How to figure out what this needs to look like in the macro world? It's quite simple! Let's just quote it:

iex(25)> quote do def something( << var1 :: binary- size(4) >> ), do: var1 end
{:def, [context: Elixir, import: Kernel],
 [
   {:something, [context: Elixir],
    [
      {:<<>>, [],
       [
         {:"::", [],
          [
            {:var1, [], Elixir},
            {:-, [context: Elixir, import: Kernel],
             [{:binary, [], Elixir}, {:size, [], [4]}]}
          ]}
       ]}
    ]},
   [do: {:var1, [], Elixir}]
 ]}

This is Elixir's AST. You would not want to write it, but quote will write it for you. AST is prefix notation, like Lisp the ultimate AST as a language. You can see that :<<>> is the prefix notation for the bitstring match generator special form. If you're not familiar with AST, each node is a three tuple:

  • atom
  • context
  • children

I don't consider myself an AST expert, but that's not required if you can generally understand what quote generates from what you give it. To write macro code that generates a bitstring match, just repeat this pattern.
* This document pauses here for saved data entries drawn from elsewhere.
DFT results

1. trigonal Ca3LaH9 in P-3m1, no. 164: r²SCAN formation energy -0.6 eV per atom
2. monoclinic RbSr3Cu11CoO16 in Cm, no. 8: HSE06 formation energy -1.2 eV per atom
3. monoclinic Li8Ca5MgSi4N12 in P2/m, no. 10: r²SCAN formation energy -1.1 eV per atom
4. monoclinic Na16Ce9O25(O2) in Cm, no. 8: r²SCAN formation energy -2.6 eV per atom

Calculated properties

[HSE06] Ni2Pt3Y (space group #191), H_i[0], 36-atom cell: density of states within about 0.4 eV of the Fermi level = 0.601 states/eV per atom
[PET-OMat-S (machine-learned potential)] Mg2YGa4 (space group C2/c), (001) surface, 5.7 Å film: surface energy = 0.78 J/m²
[WC] OSSc2Zr6 (space group #225): calculated band gap = 0.00 eV
[r²SCAN] AsGa3P2 (space group #9), As_P[0] (site 1 of 2), 36-atom cell, from the pure elements: formation energy = 0.16 eV
[HSE06] Fe3Ni4Pt (space group #65): formation energy = -0.28 eV per atom
[PBEsol] IrO8Ti2W (space group #35): density of states within about 0.4 eV of the Fermi level = 0.195 states/eV per atom, shear modulus (Hill average) = 100.8 GPa, Young's modulus (Hill average) = 266.5 GPa, Poisson's ratio (Hill average) = 0.322
[AM05] CaCuIn2 (space group #63), Zr_Ca, 1 in 8 (remark: doubtful: it includes the strain energy of another functional's geometry): substitution energy = 1.01 eV
[HSE06] ordered GaP0.5As0.5, slab model of the (110) surface, about 10 Å thick, with N for the outermost As (remark: doubtful: the cells may differ in a second way, such as a distortion that only some of them made, so their differences needn't come from the stated change): ionization potential = 4.94 eV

Let's go back to FixedRead and follow the to_pat function call. If the simplified input looks like this:

columns = [
  first: 2,
  second: 4,
  third: 1
]

Then to_pat is just going to be a map:

  defp to_pat( columns ) do
    Enum.map( columns, &pate/1 )
  end

So on a per tuple basis, what does pate need to emit:

  defp pate( { k, s } ) do
    {:"::", [],
     [
       {k, [], Elixir},
       {:-, [context: Elixir, import: Kernel],
        [{:binary, [], Elixir}, {:size, [], [s]}]}
     ]}
  end

Look back at the AST from somthing, you'll see that this exact pattern is there. The difference is that instead of using the literal :var1 and 4 this code is using the variables k and s, which are coming from the column definition keyword list we gave.

This is an incomplete example of how to use quote generated AST to build templates for Macros. But the approach is complete and that means you can (if you want) finish this macro to do fix length decoding. You have the tools now.